Let's denote the first fraction Levans wrote as $\frac{a}{b}$, where $a$ is the numerator and $b$ is the denominator.
According to the given information, we know that $\frac{a}{b}$ is a positive fraction in which the numerator is $1$ greater than the denominator.

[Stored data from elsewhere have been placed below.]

Calculated properties

Calculations on F_i in 4H-SiC (space group P63mc) (polytype 4H, defect charge -1, defect conc. 1E20/cm3, excl. free-carrier scattering, directional avg.) with r2SCAN + T-matrix and Boltzmann transport (remark: this method missed its lab check on dopants that give free carriers; the defect's scattering is probably a little low) yield a lattice thermal conductivity at 200 K of 548 W/(m K), a lattice thermal conductivity at 400 K of 203 W/(m K) and a lattice thermal conductivity at 600 K of 128 W/(m K).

Simulation summary

GGA-PBEsol predicts that Cu3Au-type TaIr3 has a density of states within about 0.2 eV of the Fermi energy of 0.357 states/eV per atom and a mean Fermi velocity ⟨vF⟩ of 6.164 10⁵ m/s.
GGA-PBE gives BiAlO3 (space group #25) (at 3 GPa) (remark: doubtful) a density of states within about 0.2 eV of the Fermi energy of 0.138 states/eV per atom.
LDA predicts that SnVS3Se (space group P3m1) (at 6 GPa) has a density of states within about 0.2 eV of the Fermi energy of 0.505 states/eV per atom and a maximum site-projected spin moment of 0.000 μ_B.
GGA-PBEsol predicts that Al2NAs (space group #156) has a density of states within about 0.2 eV of the Fermi energy of 0.111 states/eV per atom.
LDA predicts that TaVCN (space group #156) (+4.5% biaxial strain in the (10-10) plane) has a density of states within about 0.2 eV of the Fermi energy of 0.726 states/eV per atom and a mean Fermi velocity ⟨vF⟩ of 2.651 10⁵ m/s.
r²SCAN gives AgNiAsBr (space group R3m) (at 1.5 GPa) a density of states within about 0.2 eV of the Fermi energy of 0.653 states/eV per atom and a mean Fermi velocity ⟨vF⟩ of 3.261 10⁵ m/s.
r²SCAN gives Pr2CuO4 (space group #139) (remark: 4f moments left out) a density of states within about 0.2 eV of the Fermi energy of 0.104 states/eV per atom and a maximum site-projected spin moment of 0.043 μ_B. Measurements on it find an ordered moment of 0.4 μB (for Cu, neutron scattering).
GGA-PBEsol gives AuInTe2 (space group P3m1) a density of states within about 0.2 eV of the Fermi energy of 0.242 states/eV per atom.
AM05 gives Ge4C (space group #12) a density of states within about 0.2 eV of the Fermi energy of 0.077 states/eV per atom.
r²SCAN gives Ni4AuCuSn2 (space group #166) (-3.6% biaxial strain in the (10-10) plane) a density of states within about 0.2 eV of the Fermi energy of 0.583 states/eV per atom.
GGA-PBE gives FeVS2Se2 (space group #187) a density of states within about 0.2 eV of the Fermi energy of 0.521 states/eV per atom, a spin polarization around the Fermi energy of -33.85 % and a maximum site-projected spin moment of 1.309 μ_B.
vdW-DF-C09 gives LuCu2In (space group #225) (on the lattice of LuAu2In) a density of states within about 0.2 eV of the Fermi energy of 0.422 states/eV per atom and a mean Fermi velocity ⟨vF⟩ of 7.208 10⁵ m/s.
DFT results

| compound | symmetry | system | functional | remark | net magnetic moment [μB/atom] | expt. |
|---|---|---|---|---|---|---|
| VS2 | - | sheet, on the lattice of WS2 | DFT (PBE) | - | 0.3 | - |
| Rb2Fe3HfF12 | C2/m | - | DFT (r2SCAN) | - | 0.2 | - |
| FeCoPtNi | Pmmm | +1.5% biaxial strain in the (001) plane, other dimensions held | WC | - | 1.4 | unstrained Fe0.25Co0.25Ni0.25Pt0.25 (alloy, Fm-3m): saturation moment per atom = 1.456 μB (50 K, isothermal magnetization curve) |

Therefore, we can write the equation:
$a = b + 1$
We also know that Levans wrote a total of $20$ fractions, so we can set up an equation using the product of the fractions:
$\left(\frac{a}{b}\right) \cdot \left(\frac{a+1}{b+1}\right) \cdot \left(\frac{a+2}{b+2}\right) \cdot \ldots \cdot \left(\frac{a+19}{b+19}\right) = 3$
To simplify the equation, we can cancel out common factors between the numerator and denominator in each fraction:
$\frac{a(a+1)(a+2)\ldots(a+19)}{b(b+1)(b+2)\ldots(b+19)} = 3$
Now, substituting $a = b + 1$ into the equation:
$\frac{(b+1)(b+2)(b+3)\ldots(b+19)(b+20)}{b(b+1)(b+2)\ldots(b+19)} = 3$
We can see that all the terms in the numerator and denominator cancel out except for the term $(b+20)$ in the numerator and the term $b$ in the denominator:
$\frac{b+20}{b} = 3$
Cross-multiplying, we have:
$b + 20 = 3b$
Simplifying the equation, we get:
$2b = 20$
$b = 10$
Since $a = b + 1$, we have:
$a = 10 + 1 = 11$
Therefore, the value of the first fraction Levans wrote is $\frac{11}{10}$.